Two representatives from the National Guard community covenant program, Chaplain Capt. David Jones and Sgt. Hiram Durfey out of the St. George office presented information about their program to the commission. They showed a short video on the program and asked the commission if they would be interested in establishing a Community Covenant program in Emery County. They are also visiting the local towns and cities to introduce the program to them as well. The Community Covenant program is a nationwide movement to offer support to military families in local communities. The first step is to author a resolution to become involved, after the first step then an event is held on its own or with another community activity where people sign a banner and pledge their support to the cause. The program helps community members become aware of the challenges military families face and educates the public on how they can help military families. Program organizers work to line up the resources and educate community leaders.

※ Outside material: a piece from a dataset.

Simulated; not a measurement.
{"formula": "Na2MoCl6", "space_group": "R-3", "property": "band gap", "method": {"name": "HSE06, without phonons or spin–orbit coupling", "program": "dft", "known_error": "In our one test on a magnet of a 4d or 5d metal HSE06's gap was about 2 eV wider than the measured one, and in 44 magnetic insulators of 3d metals it missed by 0.7 eV on average."}, "notes": ["The least direct gap is taken within one spin.", "HSE06's band edges were sought on its k-mesh, at points where the ground state's bands lie at or near their edges, and where its own levels pointed to a narrower gap. So a place that symmetry doesn't fix is usually taken from those bands, and is only rough.", "An atomic sphere holds only a third to three quarters of a 4d or 5d ion's spin.", "Coordinates of k are in the reciprocal axes of the conventional cell.", "The remaining notes are on the crystal's structure and ground state.", "r²SCAN+U+rVV10 can choose the wrong magnetic order, or give one to a crystal that really has none."], "caution": "The crystal's structure or ground state is in some doubt; see the notes after the results.", "values": {"band_gap_eV": 1.41, "gap_type": "indirect", "valence_top_at": "near k = (0.03, 0.57, 0.24)", "conduction_bottom_at": "Γ", "least_direct_gap_eV": 1.64, "least_direct_gap_at": "zone-boundary point k = (0, 0, 1.5)", "sizes_of_the_largest_moments_within_atomic_spheres_μB": {"Mo": 1.41}}, "structure": {"cell": {"a": 6.714, "c": 16.857}, "sites": [["Na", "6c", 0, 0, 0.3169], ["Mo", "3a", 0, 0, 0], ["Cl", "18f", 0.0282, 0.3061, 0.0821]], "relaxed_in": "r²SCAN+U+rVV10 (U = 2.7 eV on Mo)", "starting_structure": "a calculated one, made by putting other elements into a structure from the Materials Project or the Crystallography Open Database and relaxing it with the learned potential PET-OMat"}, "ground_state": {"method": "r²SCAN+U+rVV10", "program": "dft", "energy_above_hull_meV_per_atom": 20, "band_gap_eV": 1.13, "magnetic_order": "ferromagnetic"}, "notes_on_the_results": {"notes": ["Both edges belong to the majority spin.", "The remaining notes are on the crystal's structure and ground state.", "The crystal lies 20 meV per atom above another structure of this formula, one from Alexandria in space group P2_1/c.", "The gap in r²SCAN+U+rVV10 may be too narrow, but a U on Mo or W can also open a gap in a crystal that is really a metal."]}, "run_times": {"this_property": ["HSE06 single point with band energies, 2 runs (9 atoms, 3×3×3 k-mesh, bands at 4 k-points, spin-polarised): 22 to 23 s each on 16 vCPUs (AMD EPYC).", "PBEsol+U single point, 2 runs (9 atoms, 16 k-points, spin-polarised): 5 to 8 s each on 4 vCPUs.", "PBEsol+U search for the lowest filling of the orbitals (9 atoms, 16 k-points, spin-polarised, light settings): 30 s on 4 vCPUs (AMD EPYC).", "Together these used 15 vCPU-minutes."]}}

Capt. Jones said there are 12 National Guard members in the county. He said he knows there is support for these families and the Community Covenant program enhances awareness for what military families need. One idea is for the military families to receive a utility abatement while their family member is involved in active duty. Another idea was a food drive in support of military families. There can also be a request for added patrols on a family where someone is serving. This gives the service people the comfort of knowing their family is watched over at home. Capt. Jones said the ideas and possibilities are endless for ways a community can come together and support these servicemen and women and their families. "We invite you to be part of the program," said Capt. Jones.
Commissioner Laurie Pitchforth said the ladies auxiliary has a program called Operation Home Support where they send packages to those on active duty, they also help support family members at home.

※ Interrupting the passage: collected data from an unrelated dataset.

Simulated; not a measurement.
{"formula": "Ba5In2Ga", "space_group": "Pbam", "property": "magnetic moments under pressure", "method": {"name": "r²SCAN, from cells of slightly less and more volume with the shape and atoms relaxed, at 0 K", "program": "dft", "known_error": "In our tests of r²SCAN on three strongly magnetic metals, the net moment's fall with pressure was within 12% of the measured one in two of them, but three times too small in YFe₂, and in 29 crystals whose d ln m/d ln V was 1 or more, another meta-GGA found no magnetic order in half, and typically differed by a factor of two in the rest."}, "caution": "The crystal's structure or ground state is in some doubt; see the notes after the results.", "structure": {"cell": {"a": 7.719, "b": 14.384, "c": 6.028}, "sites": [["Ba", "2a", 0, 0, 0], ["Ba", "4g", 0.1574, 0.2878, 0], ["Ba", "4h", 0.1529, 0.6043, 0.5], ["In", "4h", 0.1169, 0.8659, 0.5], ["Ga", "2c", 0, 0.5, 0]], "relaxed_in": "r²SCAN", "starting_structure": "a calculated one from the Alexandria database"}, "values": {"log_moment_slope_with_log_volume": 8.59, "hydrostatic_bulk_modulus_GPa": 15.5}, "ground_state": {"method": "r²SCAN", "program": "dft", "energy_above_hull_meV_per_atom": 69, "magnetic_order": "antiferromagnetic", "kind_of_order_is_decided_in_this_method": false}, "notes_on_the_results": {"notes": ["With 2% less and more volume (steps of 0.02 in ln V), and the shape and atoms relaxed, in the same magnetic order, the pressure changes by +0.32 and −0.30 GPa, which is a bulk modulus of 15.5 GPa. Each 1% of volume changes a by 0.43%, b by 0.52% and c by 0.05%.", "The integral of the spin density's size, which is 0.21 μB per atom, changes by −18.09% when squeezed and by +16.28% when stretched, so d ln m/d ln V is 8.59.", "The remaining notes are on the crystal's structure and ground state.", "The magnetic order is undecided, since the lowest states are too close to rank with confidence. DFT often gives a metal weak moments that the real one lacks, so this one's may not be real.", "In its magnetic order, a distortion shifts atoms by up to 0.04 Å, which is averaged out in the structure that is given."]}, "run_times": {"this_property": ["r²SCAN relaxation in a fixed cell, 8 runs (32 atoms, 70 k-points, spin-polarised): from 4.2 min (1 step) to 16 min (5 steps) on 16 vCPUs (Intel Xeon), summing to 82 min."]}}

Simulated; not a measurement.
{"formula": "IrV5Te12", "space_group": "Cm", "property": "Bader charges", "method": {"name": "r²SCAN+rVV10, with Bader's analysis of the density", "program": "our DFT code", "known_error": "In our tests on over 100 crystals, our DFT code's and VASP's mean charges of an element differed by 0.01 e in the median, and by about 0.3 e at most, in perchlorates, where our DFT code's match a calculation with all the electrons."}, "notes": ["Sites are numbered by element in the order of the structure's list, and are given only where an element's atoms differ by 0.05 e or more.", "A Bader charge is not an oxidation state: in a salt it's usually smaller, and in an alloy it also counts how the atoms share the space.", "Our own script averages the atoms' charges, and gives any maximum of the density on a bond between two like atoms of a non-metal or metalloid to those atoms.", "Electrons between the atoms, as in an electride, count as an atom's unless the density has a maximum there.", "The values leave out spin–orbit coupling.", "The remaining notes are on the crystal's structure and ground state.", "r²SCAN+rVV10 can give a metal moments that are too large, or that the real one lacks, and can choose the wrong order."], "caution": "The crystal's structure or ground state is in some doubt; see the notes after the results.", "values": {"mean_charges_e": {"Ir": -0.43, "V": 1.14, "Te": -0.44}, "charges_of_unlike_sites_e": {"Te1": -0.57, "Te2": -0.24, "Te3": -0.35, "Te4": -0.57, "Te5": -0.58, "Te6": -0.3, "Te7": -0.32, "Te8": -0.58}, "mean_basin_volumes_Å3": {"Ir": 19.6, "V": 11.4, "Te": 32.7}}, "structure": {"cell": {"a": 6.201, "b": 11.401, "c": 13.423, "beta": 98.74}, "sites": [["Ir", "2a", 0, 0, 0], ["V", "2a", 0.458, 0, 0.5016], ["V", "4b", 0.4166, 0.1666, 0.0009], ["V", "4b", 0.4593, 0.3334, 0.5004], ["Te", "2a", 0.0802, 0, 0.3744], ["Te", "2a", 0.2632, 0, 0.8659], ["Te", "2a", 0.6665, 0, 0.1109], ["Te", "2a", 0.8367, 0, 0.6273], ["Te", "4b", 0.0806, 0.3344, 0.374], ["Te", "4b", 0.1465, 0.1683, 0.1309], ["Te", "4b", 0.2532, 0.3425, 0.8827], ["Te", "4b", 0.3373, 0.1678, 0.6276]], "relaxed_in": "r²SCAN+rVV10", "starting_structure": "a calculated one from the Alexandria database"}, "ground_state": {"method": "r²SCAN+rVV10", "program": "our DFT code", "energy_above_hull_meV_per_atom": 101, "magnetic_order": "ferromagnetic", "kind_of_order_is_decided_in_this_method": false}, "notes_on_the_results": {"notes": ["The remaining notes are on the crystal's structure and ground state.", "The crystal's relaxation began in space group C2/m with 18 atoms in the primitive cell, and didn't keep that symmetry.", "The magnetic order is undecided, since the lowest states are too close to rank with confidence."]}, "run_times": {"this_property": ["Our DFT code, r²SCAN+rVV10 single point with Bader charges (36 atoms, 120 k-points, spin-polarised): 24 min on 16 vCPUs (Intel Xeon)."]}}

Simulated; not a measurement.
{"formula": "YFe5Ga7", "space_group": "Imm2", "property": "magnetic ground state among collinear orders", "method": {"name": "r²SCAN", "program": "dft", "known_error": "On metals of V to Ni other than oxides and halides in our tests, it told rightly whether a magnet has a net moment or is an antiferromagnet in 82 of 96, made strong magnets' net moments 14% too large on average, and gave moments to 13 of 22 that have no magnetic order. Its competing phases and elements may have used any of our builds. Put on one zero, their energies agreed within 0.13 meV per atom in nine of ten, but about one magnetic run in fifty ended in another state."}, "notes": ["The moments are spins alone, and a site's is that within a sphere whose radius is about 0.4 of its atom's shortest bond.", "A label such as Fe1 counts that element's sites, in the structure's order.", "Moments that are too large can reverse the polarisation's sign, as they do in iron.", "In our tests r²SCAN made most magnetic metals' net moments too large, a few by over half. A weak moment can be several times too large, and even a large one may not be real."], "caution": "Some of these results are doubtful; see the notes after them.", "structure": {"cell": {"a": 5.05, "b": 8.661, "c": 8.686}, "sites": [["Y", "2a", 0, 0, 0], ["Fe", "2b", 0, 0.5, 0.2618], ["Fe", "8e", 0.2481, 0.2498, 0.7534], ["Ga", "2a", 0, 0, 0.3405], ["Ga", "2a", 0, 0, 0.6696], ["Ga", "2b", 0, 0.5, 0.7338], ["Ga", "4d", 0, 0.2924, 0.4972], ["Ga", "4d", 0, 0.3418, 0.01]], "relaxed_in": "r²SCAN", "starting_structure": "a calculated one from the Alexandria database"}, "values": {"magnetic_order": "ferromagnetic", "kind_of_order_is_decided_in_this_method": true, "net_moment_μB_per_formula_unit": 11.6, "magnetisation_T": 0.71, "site_moments_μB": {"Y": -0.1, "Fe1": 2.73, "Fe2": 2.48, "Ga1": -0.03, "Ga2": -0.04, "Ga3": -0.05, "Ga4": -0.06, "Ga5": -0.05}, "spin_polarisation_at_fermi_level_percent": -29, "list_of_orders": [{"order": "parallel spins", "energy_meV_per_magnetic_atom": 0}, {"order": "spins opposed in none of the Fe2–Fe2 pairs at 2.51 Å, none of the Fe1–Fe2 pairs at 2.51 Å, 1/4 of the Fe2–Fe2 pairs at 4.34 Å and half of the Fe1–Fe2 pairs at 4.95 Å", "energy_meV_per_magnetic_atom": 17.7}, {"order": "spins opposed in none of the Fe2–Fe2 pairs at 2.51 Å, none of the Fe1–Fe2 pairs at 2.51 Å, half of the Fe2–Fe2 pairs at 4.34 Å and all of the Fe1–Fe2 pairs at 4.95 Å", "energy_meV_per_magnetic_atom": 30}, {"order": "spins opposed in all of the Fe2–Fe2 pairs at 2.51 Å, none of the Fe1–Fe2 pairs at 2.51 Å, half of the Fe2–Fe2 pairs at 4.34 Å and half of the Fe1–Fe2 pairs at 4.95 Å", "energy_meV_per_magnetic_atom": 94}]}, "ground_state": {"method": "r²SCAN", "program": "dft", "energy_above_hull_meV_per_atom": 0}, "notes_on_the_results": {"notes": ["By their coarse meshes of k-points, the list's energies can be several meV off.", "The polarisation is averaged over about 0.1 eV, and is negative since it favours the minority spin.", "This is the lowest state found from 14 collinear starts. The list's distances and energies, per Fe, are from rougher runs with fewer k-points, on the structure relaxed from parallel spins. With the two compared states relaxed and with the full k-points, the best other state of short period (spins opposed in none of the Fe2–Fe2 pairs at 2.51 Å, none of Fe1–Fe2 at 2.51 Å, half of Fe2–Fe2 at 4.34 Å and all of Fe1–Fe2 at 4.95 Å) lies 26 meV per Fe higher. An order that turns over less often, as with two layers up and two down, or unevenly, as with one spin in four, lies closer to parallel spins, at +16.2 meV per Fe with the full k-points, but isn't counted as the best other state. The list leaves out further states, from +31 up."]}}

Capt. Jones said they can also present an event where military issues can be discussed. The commission will look into the program and start with a resolution.
Capt. Jones said they hope to have the cities become involved with their own resolutions as well.
Under citizen concerns regular pool goers said the water at the pool is too cold. They said the handicapped door doesn't work. Another concern expressed was when there are a lot of people in the pool there needs to be more supervision. Also when the handicapped people are using the pool, there needs to be a lifeguard close at hand.
Other swimmers said the first year the pool was open it was warm, now the water is colder in the evening than in the morning. They wondered if the water temperature can be regulated better.
The swimmers agreed the pool is wonderful and fabulous, but the cold water is chasing people away.
Commissioner Jeff Horrocks thanked the ladies for bringing these items to the attention of the commission. The ladies also commented that customer service at the pool is sometimes lacking.
Another concerned citizen commented that there are some boards in the county where people have been there for 20 years or more. He wonders if the boards should have term limits. He also commented the inmate visiting at the jail is pathetic. It's too noisy and there is only one room that is an isolated booth. He recommended extending the walls between the visiting rooms to act as a sound barrier. He thanked the county officials for their service to the county.
Sheriff Greg Funk said they are considering putting phones in the visiting booths for better communication.
Commissioner Horrocks said the county is short a jailer and submitted the name of Brent Ward for approval. He will begin POST training on Jan. 9.
In the commissioner reports Commissioner James Nelson said he attended an interesting meeting with the Alaska delegation on RS-2477 roads and he thinks the county is headed in the right direction there. New covers for the tables at the museum are in place and hopefully this will increase the use of these tables in warm weather.
Commissioner Pitchforth reported the county hosted a senior citizen Christmas party at the museum and it was very fun and well attended. The food was great as well as the entertainment.
Commissioner Horrocks said there are real concerns with possible cuts to programs operated by the Southeastern Utah Association of Governments including the HEAT program and meals on wheels. He is not sure how much will be cut and is working with Debbie Hatt the AOG director to hopefully reduce the impacts. The DWR RAC is working on changes to the bear hunts in regards to using dogs or not using dogs on the bear hunts.
Commissioner Horrocks wished all the county a Merry Christmas and Happy New Year. He said Emery County has the best employees in the state.
Under the consent agenda the commission approved the following items: on call pay for the detectives, ratification of ambulance adjustments made at the last commission meeting. Approval of out of state travel for Tina Carter, Mike McCandless, Beth Marshall, Taina Benson, LaMar Guymon, Mark H. Williams, Gary Kofford, Eugene Swalberg and David Ames.
One item pulled from the consent agenda was the discount of $100 off a pool pass for county employees which is good towards an individual pass or a family pass. The discount was approved. Tracy Urie and Jackie Allred were approved to serve second terms on the library board. The commission approved a contract for Marilyn Collard to teach a lifesaving class during the holidays. The class will be held on Dec. 21-29 to create a hiring pool for trained lifeguards.